Art, Crime and Rock and Roll

Last Sunday we decided to take a break from the contemporary action movies we've been enjoying and go back to a simpler time, with some streaming black-and-white: Crime Against Joe (1956).

Joe, John Bromfield, is a Korean war vet, who lives with his mother and tries to paint. When he can't get the dream girl he is painting right, he goes out and gets drunk. He has a few adventures, most of which he doesn't remember the next day. Which is too bad, because some women have been getting attacked and one of them was murdered. So Joe, his chubby cab-driving pal Red (Henry Calvin) and carhop Slacks (Julie London) set out to find the real killer.

This is definitely Poverty Row, but has several things going for it. It's filmed in Tucson and has a nice lived-in small town feel. The murderer left behind a class pin, so all the suspects came from the same high-school. And almost everyone we meet had a motive and opportunity, sometimes just barely sketched in. It's not exactly clever, but it's a decent script.

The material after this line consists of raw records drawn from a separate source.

First-principles data

## rhombohedral LiK2BiBr6 in R3
PBEsol results
atomic volume: 32.1 Å^3/atom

DFT results

PaAsTe (space group No. 139) was studied in r2SCAN+rVV10, where its net moment equals 0.00 μB/atom.

GaTiTe (space group No. 139) was studied in r2SCAN, where its shear modulus equals 56 GPa and its Young's modulus equals 139 GPa.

First-principles data

1. Si: the Si(001) surface with 1 Ge and 2 Si added, structure d14b3b: PBEsol energy relative to the starting structure -0.44 eV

Simulation summary

Au1 Ca1 Sb1 Sr1 [F-43m, No. 216]
functional: HSE06 hybrid DFT
lowest zone-center optical phonon frequency (negative if imaginary): 46.62 cm⁻¹

Bi1 S3 Sc1 [P2_1/m, No. 11]
functional: GGA-PBEsol
aggregate shear-wave velocity VS: 1.891 km/s
Debye temperature from elastic constants: 215.6 K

## Zr6CO (space group P-31c)
r2SCAN results
resistivity × MFP, worst axis: 33.2 ×10⁻¹⁶ Ω m²

## BaRhSn (space group P213)
r2SCAN results
Im ε_inter at ħω = 0.5 eV: 28
Im ε_inter at ħω = 0.75 eV: 12
Im ε_inter at ħω = 1 eV: 9.9
Im ε_inter at ħω = 1.25 eV: 15
Im ε_inter at ħω = 1.5 eV: 18
Im ε_inter at ħω = 2 eV: 17

## Rb2NaTl3Cl6 (space group C2/m)
r2SCAN+rVV10 results
nearest-neighbour bond length d(Na–Cl): 2.83 angstrom
nearest-neighbour bond length d(Tl–Cl): 3.10 angstrom
nearest-neighbour bond length d(Rb–Cl): 3.20 angstrom

## BaP2TeS8 (space group R-3)
r2SCAN results
mean Bader atomic volume of barium: 27.4 Å^3
mean Bader atomic volume of phosphorus: 10.4 Å^3
mean Bader atomic volume of tellurium: 21.0 Å^3
mean Bader atomic volume of sulfur: 26.9 Å^3

## Na2CaS3 (space group P-1)
r2SCAN results
S 3p PDOS per atom integrated over occupied states: 5.0
mean energy of the filled sulfur 3p states measured from the valence band edge: -1.71 eV

## Mg2InMoO6 (space group P1)
r2SCAN+U results
electron eff. mass (7° off the (100) normal): 1.2 m0
me* at 2° from c: 1.8 m0
electron effective mass at 13° from the normal to the ac plane: 2.1 m0

## La3Cu3Al (space group Cmcm)
r2SCAN results
La 5d PDOS per atom integrated over occupied states: 2.3
centroid of the occupied La 5d PDOS (EF = 0): -1.77 eV
La 4f PDOS per atom integrated over occupied states: 0.2
centroid of the occupied La 4f PDOS (EF = 0): -1.47 eV
Cu 3d PDOS per atom integrated over occupied states: 9.7
centroid of the occupied Cu 3d PDOS (EF = 0): -3.26 eV

## Co2VS3 (space group P21/m)
r2SCAN+rVV10 shifted to the HSE06 gap results
refractive index extrapolated to infinite wavelength: 3.92
electronic part of the relative permittivity (εel): 15.4
real part of the complex refractive index at 589 nm: 3.67
long-wavelength birefringence: 1.715
589 nm birefringence: 0.263
direct absorption onset at α = 1 μm⁻¹: 0.98 eV

## CsNpVCl6 (space group P312)
r2SCAN+U results
energy above hull (E_hull): 68 meV/atom
ρ: 3.32 g/cc

## CeB4 (space group P4/mbm)
r2SCAN results
site-projected magnetic moment of Ce: 0.22 Bohr magnetons

## NdTiGe (space group P4/nmm)
r2SCAN results
reflectivity (450 nm): 44 %
reflectivity (550 nm): 46 %
reflectivity (633 nm): 46 %
reflectivity (650 nm): 46 %

## Zn12Sn (space group I4/mmm)
r2SCAN results
resistivity × MFP, worst axis: 11.8 ×10⁻¹⁶ Ω m²

## Sc3WO7 (space group C2221)
r2SCAN+U results
hole effective mass along [010]: 3.9 m0
a-axis hole mass mh,a: 6.2 m0
hole effective mass along c: 11 m0

## CrNi3Rh12 (space group P4/mmm)
r2SCAN results
net spin moment: 0.4 μ_B/atom

## CaEu2MoO6 (space group P21/c)
r2SCAN results
Eu 5d PDOS per atom integrated over occupied states: 0.9
centroid of the occupied Eu 5d PDOS (EF = 0): -4.98 eV
Eu 4f PDOS per atom integrated over occupied states: 6.7
centroid of the occupied Eu 4f PDOS (EF = 0): -0.33 eV
Mo 4d PDOS per atom integrated over occupied states: 3.5
centroid of the occupied Mo 4d PDOS (EF = 0): -6.13 eV

## Ir (space group P63/mmc)
r2SCAN results
partial DOS of Ir 5d states at EF per eV and Ir atom: 0.90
AuCuIn4 [P4/mmm] by DFT-PBEsol => lowest optical phonon frequency at Γ (imaginary shown as negative) 67.26 1/cm
Ba$_{8}$AuIn$_{2}$ [C2/m] by PET-MAD-S 1.6 (machine-learned potential) => lowest optical phonon frequency at Γ (imaginary shown as negative) 25.70 1/cm
CaLa2ZrO6 [R-3] by DFT-PBEsol => lowest optical phonon frequency at Γ (imaginary shown as negative) 88.89 1/cm
Sc2AuGa3 [P3m1] by DFT-PBEsol => lowest optical phonon frequency at Γ (imaginary shown as negative) 96.13 1/cm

Bromfield is pretty good - he's a bad artist sponging off his mother and drinking too much, but still manages to seem like a good guy. Julie London is the only "name" actress and she doesn't do any singing, but she looks pretty sweet. There's another singer, Alika Louis, who sings at the Pango Pango tiki bar - got to love a tiki bar.

So, not a great movie, but a fun 70 minutes if you like this kind of thing. We've been watching old Alfred Hitchcock Presents, which were made at about the same time, so this fit right in.

Since it's so short, we added a second feature, It's All Over Town (1963). This one is an English color production, full of musical numbers, but just as low-budget as Crime Against Joe. It pretends to be a documentary, with a narrator speaking Scouse, about two lads out on the town. This gives them the excuse to show a lot of songs and a little strip-tease (filmed in reverse). The songs are mostly very square - the star is Frankie Vaughan, a third-rate Sinatra who, it is said, was very popular at the time. But there are also appearances by The Hollies with a very young Graham Nash, and the Springfields, with a tall-haired Dusty Springfield. Granted, they have only  2 songs each, and one of the Springfields' numbers is a hideous faux-Latin "Maracabamba". But some of the other acts aren't bad, including trad-jazzman Acker Bilk and sweet Clodagh Rogers - One of Lenin's favorites, according to Monty Python.

The lads watching these numbers, Lance Percival and William Rushton (billed as Fat Friend), were also appearing in That Was The Week That Was, which I remember liking at the time. This, not so much, although it is only 60 minutes long and an interesting look at pop music before the Beatles were fab.